I once woke up on top of a snake.
I wasn’t in danger, and neither was she. He? I forgot to check. At the time, my expertise included being able to sex snakes—that is, to ascertain what sex they are—without too much embarrassment for either me or the snake. In this case, though, I didn’t do it.
I was in the middle of a five-month field season on Nosy Mangabe, a tiny island off the east coast of Madagascar, which is itself a massive island off the east coast of Africa. The vast majority of species on Madagascar are found nowhere else on the planet. On the island with me were two Malagasy “conservation agents,” who lived in a miniscule cabin and whose job it was to clear trails and monitor the occasional comings and goings of fishermen in wooden pirogues and sailors in decrepit boats laden with cloves. Nosy Mangabe was a nature reserve, and nobody without permits was supposed to make landfall there, but sailors often came on land.

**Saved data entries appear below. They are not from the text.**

Relaxed structures: Fe15Pd

One point defect at a time was put into Fe15Pd: Fe vacancy (site 2 of 4); Fe vacancy (site 4 of 4); H interstitial. The perfect cell has 32 atoms. Its lattice was held, and the atoms relaxed.

Fe15Pd (Pm-3m), spin-polarized, relaxed in r2SCAN:
{"group": "Pm-3m", "cell": {"a": 5.765}, "sites": [["Fe", "1a", 0, 0, 0], ["Fe", "3c", 0, 0.5, 0.5], ["Fe", "3d", 0, 0, 0.5], ["Fe", "8g", 0.2456, 0.2456, 0.2456], ["Pd", "1b", 0.5, 0.5, 0.5]]}

Fe15Pd (Pm-3m), spin-polarized, relaxed in PBEsol:
{"group": "Pm-3m", "cell": {"a": 5.646}, "sites": [["Fe", "1a", 0, 0, 0], ["Fe", "3c", 0, 0.5, 0.5], ["Fe", "3d", 0, 0, 0.5], ["Fe", "8g", 0.2442, 0.2442, 0.2442], ["Pd", "1b", 0.5, 0.5, 0.5]]}

A neutral Fe vacancy (site 2 of 4) in Fe15Pd (Pm-3m), 32-atom cell, spin-polarized, relaxed in r2SCAN:
{"group": "I4/mmm", "cell": {"a": 8.153, "c": 11.53}, "sites": [["Fe", "2b", 0, 0, 0.5], ["Fe", "4c", 0, 0.5, 0], ["Fe", "4d", 0, 0.5, 0.25], ["Fe", "8f", 0.25, 0.25, 0.25], ["Fe", "8h", 0.2446, 0.2446, 0.5], ["Fe", "16n", 0, 0.2448, 0.1173], ["Fe", "16n", 0, 0.2562, 0.3758], ["Pd", "4e", 0, 0, 0.2522]]}

A neutral Fe vacancy (site 2 of 4) in Fe15Pd (Pm-3m), 32-atom cell, spin-polarized, relaxed in PBEsol:
{"group": "I4/mmm", "cell": {"a": 7.985, "c": 11.292}, "sites": [["Fe", "2b", 0, 0, 0.5], ["Fe", "4c", 0, 0.5, 0], ["Fe", "4d", 0, 0.5, 0.25], ["Fe", "8f", 0.25, 0.25, 0.25], ["Fe", "8h", 0.2482, 0.2482, 0.5], ["Fe", "16n", 0, 0.25, 0.1184], ["Fe", "16n", 0, 0.257, 0.3775], ["Pd", "4e", 0, 0, 0.2509]]}

A neutral Fe vacancy (site 4 of 4) in Fe15Pd (Pm-3m), 32-atom cell, spin-polarized, relaxed in r2SCAN (doubtful: the result may have an error that comes from the set-up or the analysis):
{"group": "R3m", "cell": {"a": 8.153, "c": 19.971}, "sites": [["Fe", "3a", 0, 0, 0.1215], ["Fe", "3a", 0, 0, 0.3771], ["Fe", "3a", 0, 0, 0.5012], ["Fe", "3a", 0, 0, 0.624], ["Fe", "3a", 0, 0, 0.9943], ["Fe", "9b", 0.0025, 0.5013, 0.7508], ["Fe", "9b", 0.0085, 0.5042, 0.1239], ["Fe", "9b", 0.0143, 0.5071, 0.5025], ["Fe", "9b", 0.1672, 0.3343, 0.961], ["Fe", "9b", 0.1674, 0.3348, 0.3328], ["Fe", "9b", 0.1704, 0.3408, 0.2076], ["Fe", "9b", 0.1704, 0.3408, 0.7074], ["Fe", "9b", 0.1745, 0.349, 0.5817], ["Pd", "3a", 0, 0, 0.248], ["Pd", "3a", 0, 0, 0.7529]]}

A neutral Fe vacancy (site 4 of 4) in Fe15Pd (Pm-3m), 32-atom cell, spin-polarized, relaxed in PBEsol (doubtful: the result may have an error that comes from the set-up or the analysis):
{"group": "R3m", "cell": {"a": 7.985, "c": 19.558}, "sites": [["Fe", "3a", 0, 0, 0.1223], ["Fe", "3a", 0, 0, 0.378], ["Fe", "3a", 0, 0, 0.5003], ["Fe", "3a", 0, 0, 0.6246], ["Fe", "3a", 0, 0, 0.9958], ["Fe", "9b", 0.0019, 0.5009, 0.7498], ["Fe", "9b", 0.0051, 0.5025, 0.5006], ["Fe", "9b", 0.0072, 0.5036, 0.6262], ["Fe", "9b", 0.0095, 0.5048, 0.1254], ["Fe", "9b", 0.1668, 0.3336, 0.3332], ["Fe", "9b", 0.1705, 0.341, 0.5822], ["Fe", "9b", 0.1705, 0.3411, 0.707], ["Fe", "9b", 0.1707, 0.3414, 0.2076], ["Pd", "3a", 0, 0, 0.2501], ["Pd", "3a", 0, 0, 0.755]]}

A neutral H interstitial in Fe15Pd (Pm-3m), 32-atom cell, spin-polarized, relaxed in r2SCAN:
33
Lattice="5.7652 0 5.7652 0 5.7652 5.7652 -5.7652 0 5.7652" pbc="T T T"
H 0.729 1.46 2.883
Fe -1.403 1.438 4.352
Fe 1.469 1.436 4.406
Fe -2.857 0.018 5.756
Fe 0.021 0.019 5.771
Fe 2.908 0.018 5.774
Fe 0.022 2.903 5.77
Fe -4.296 1.436 7.125
Fe -1.392 1.437 7.18
Fe 1.439 1.437 7.187
Fe 4.362 1.438 7.178
Fe -1.396 4.365 7.178
Fe 1.439 4.366 7.179
Fe -2.849 0.018 8.648
Fe 0.019 0.025 8.648
Fe 2.9 0.019 8.648
Pd -2.855 2.91 8.648
Fe 0.021 2.896 8.648
Pd 2.903 2.906 8.648
Fe -0.005 5.73 8.648
Fe -1.392 1.437 10.116
Fe 1.439 1.437 10.108
Fe -4.328 4.372 10.116
Fe -1.396 4.365 10.118
Fe 1.439 4.366 10.117
Fe 4.367 4.375 10.118
Fe 0.021 0.019 11.525
Fe -2.858 2.903 11.537
Fe 0.022 2.903 11.525
Fe 2.907 2.903 11.524
Fe -1.398 4.375 12.943
Fe 1.437 4.372 12.945
Fe 0 2.959 14.413

A neutral H interstitial in Fe15Pd (Pm-3m), 32-atom cell, spin-polarized, relaxed in PBEsol:
33
Lattice="5.646 0 5.646 0 5.646 5.646 -5.646 0 5.646" pbc="T T T"
Fe -2.803 0.017 2.823
H 0.742 1.429 2.823
Fe -1.364 1.399 4.271
Fe 1.432 1.4 4.337
Fe -2.797 0.015 5.635
Fe 0.018 2.846 5.65
Fe 0.019 0.017 5.65
Fe 2.849 0.015 5.657
Fe -4.214 1.4 6.955
Fe -1.358 1.399 7.023
Fe 1.401 1.4 7.034
Fe 4.282 1.399 7.021
Fe -1.362 4.278 7.02
Fe 1.401 4.283 7.021
Fe -2.797 0.017 8.469
Fe 0.018 0.024 8.469
Pd -2.799 2.846 8.469
Fe 0.018 2.838 8.469
Pd 2.844 2.846 8.469
Fe -0.006 5.607 8.469
Fe -1.358 1.399 9.915
Fe 1.401 1.4 9.904
Fe -4.244 4.289 9.915
Fe -1.362 4.278 9.918
Fe 1.401 4.283 9.917
Fe 4.281 4.296 9.918
Fe 0.019 0.017 11.288
Fe -2.797 2.846 11.301
Fe 0.018 2.846 11.288
Fe 2.849 2.846 11.283
Fe -1.365 4.296 12.667
Fe 1.402 4.289 12.669
Fe -0.005 2.906 14.115
Relaxed point defects in LiInBe2Te4 (I-4)

Each is one defect in a periodic cell, named by the atoms that it adds and removes. Nearby atoms may have rearranged, and its site needn't be the most stable one. Unless it was free, the lattice is the bulk crystal's, which may come from another functional.

Na in place of one Be atom (Be11In6Li6NaTe24, charge -1), loosely relaxed in r2SCAN:
48
Lattice="3.0407 -9.1221 -5.8803 3.0407 9.1221 -5.8803 9.1221 -3.0407 5.8803" pbc="T T T"
In 6.142 -3.102 -8.858
Be 9.123 -0.029 -8.808
In 6.014 3.051 -8.723
Te 4.537 -4.809 -7.289
Te 7.707 -1.393 -7.316
Te 4.512 1.215 -7.222
Be 6.15 -0.124 -5.954
Li 3.047 -3.046 -5.888
Li 15.194 -3.029 -5.875
Be 5.969 -6.152 -5.803
Li 9.13 -3.017 -5.739
Te 4.634 4.624 -4.76
Te 7.548 1.382 -4.736
Te 7.307 -4.557 -4.455
Te 4.809 -1.567 -4.476
Te 4.711 -7.651 -4.356
Te 13.507 -4.503 -4.381
Te 10.965 -1.568 -4.424
In 9.144 -6.094 -2.974
In 3.017 0.033 -2.966
In 9.141 -0.01 -2.987
Be 12.191 -3.059 -2.914
Be 6.059 -3.047 -2.945
Na 6.09 3.01 -2.938
In 9.14 6.103 -2.882
Te 1.417 -1.713 -1.494
Te 10.645 1.796 -1.458
Te 10.743 -10.349 -1.421
Te 7.602 -7.856 -1.439
Te 4.57 -4.267 -1.396
Te 10.675 -4.319 -1.406
Te 7.554 -1.759 -1.438
Te 4.408 1.565 -1.171
Te 7.721 4.504 -1.167
Li 6.123 -6.056 -0.096
Be 2.971 -2.947 -0.07
Li 12.076 -0.012 -0.118
Be 9.154 -9.123 -0.001
Be 9.103 -3.027 -0.014
Li 6.104 -0.051 0.063
Be 9.219 3.113 0.061
Te 10.395 -7.545 1.424
Te 7.818 -4.584 1.388
Te 4.311 -1.503 1.436
Te 10.38 -1.44 1.375
Te 7.896 1.502 1.381
Be 9.081 -6.073 2.909
Be 9.143 0.04 2.931

Na in place of one Be atom (Be11In6Li6NaTe24, charge +1), relaxed in r2SCAN:
48
Lattice="3.0407 -9.1221 -5.8803 3.0407 9.1221 -5.8803 9.1221 -3.0407 5.8803" pbc="T T T"
Li 6.068 0.012 -11.703
In 6.095 -3.118 -8.816
Be 9.116 -0.052 -8.792
In 6.035 3.046 -8.741
Te 7.736 -1.449 -7.323
Te 4.534 -4.83 -7.246
Te 4.559 1.198 -7.229
Be 6.172 -0.144 -5.958
Be 6.01 -6.157 -5.761
Li 3.051 -3.046 -5.828
Be 12.18 -0.025 -5.799
Li 9.139 -3.075 -5.714
Te 7.668 1.36 -4.852
Te 4.481 4.71 -4.935
Te 4.842 -1.546 -4.472
Te 4.74 -7.67 -4.359
Te 7.325 -4.564 -4.418
Te 13.483 -4.49 -4.361
Te 10.956 -1.62 -4.406
Na 6.077 3.077 -3.165
In 9.128 -0.033 -2.961
In 3.062 0.064 -2.973
In 9.144 -6.083 -2.911
Be 12.179 -3.074 -2.851
Be 6.074 -3.024 -2.939
Te 1.413 -1.651 -1.509
Te 10.593 1.855 -1.456
Te 10.724 -10.349 -1.378
Te 7.621 -7.929 -1.424
Te 10.683 -4.32 -1.353
Te 4.556 -4.236 -1.421
Te 7.548 -1.747 -1.417
Te 4.464 1.668 -1.244
Te 7.729 4.421 -1.245
Li 6.172 -5.975 -0.168
Li 12.02 -0.115 -0.181
Be 2.994 -2.905 -0.075
Be 9.106 -3.017 0.021
Li 6.092 -0.013 0.054
Be 9.185 3.098 0.167
Te 7.812 -4.573 1.392
Te 4.317 -1.49 1.426
Te 10.357 -1.426 1.401
Te 7.875 1.484 1.429
Te 10.374 -7.544 1.457
Be 9.079 -6.039 2.929
In 6.115 -3.002 3.009
Be 9.135 0.029 2.988

Na in place of one Be atom (Be11In6Li6NaTe24, atomic moments summing to 0.6 μB), relaxed in r2SCAN:
48
Lattice="3.0407 -9.1221 -5.8803 3.0407 9.1221 -5.8803 9.1221 -3.0407 5.8803" pbc="T T T"
In 6.113 -3.092 -8.823
Be 9.119 -0.032 -8.806
In 6.022 3.05 -8.747
Te 4.535 -4.822 -7.28
Te 7.722 -1.408 -7.315
Te 4.531 1.209 -7.237
Be 6.149 -0.13 -5.956
Li 3.046 -3.048 -5.88
Li 15.192 -3.026 -5.863
Be 5.982 -6.16 -5.793
Li 9.129 -3.044 -5.731
Te 4.534 4.681 -4.859
Te 7.586 1.385 -4.784
Te 7.31 -4.56 -4.455
Te 4.815 -1.561 -4.482
Te 4.72 -7.665 -4.364
Te 13.497 -4.49 -4.379
Te 10.956 -1.583 -4.43
In 9.139 -6.088 -2.96
Be 6.061 -3.042 -2.955
In 3.032 0.04 -2.979
In 9.127 -0.024 -2.975
Na 6.062 3.064 -3.03
Be 12.178 -3.059 -2.897
Te 1.413 -1.687 -1.504
Te 10.625 1.825 -1.465
Te 10.738 -10.347 -1.41
Te 7.604 -7.878 -1.437
Te 4.563 -4.255 -1.414
Te 10.677 -4.323 -1.399
Te 7.545 -1.76 -1.437
Te 4.433 1.606 -1.208
Te 7.729 4.476 -1.206
Li 12.04 -0.076 -0.156
Li 6.141 -6.021 -0.131
Be 2.989 -2.925 -0.08
Be 9.147 -9.127 0.017
Be 9.105 -3.031 -0.013
Li 6.099 -0.041 0.053
Be 9.209 3.106 0.106
Te 10.387 -7.543 1.427
Te 7.813 -4.58 1.383
Te 4.31 -1.497 1.43
Te 10.363 -1.441 1.379
Te 7.886 1.496 1.389
Be 9.088 -6.059 2.907
Be 9.137 0.035 2.942
In 6.114 -3.006 2.992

I was in Madagascar trying to decipher the sex lives of poison frogs, but I got a lot more education than that. The first time that I happened upon a group of naked sailors bathing in a stream, I was as surprised to see them as they were to see me. I did not break stride. Continuing down the trail, I heard rustling behind me, and looked back to find the four men, still quite naked, tip-toeing behind me. They all leapt behind trees when I looked back, in a failed attempt to hide themselves, which was more amusing than worrisome. I felt like they were no threat to me. Luckily, I was right.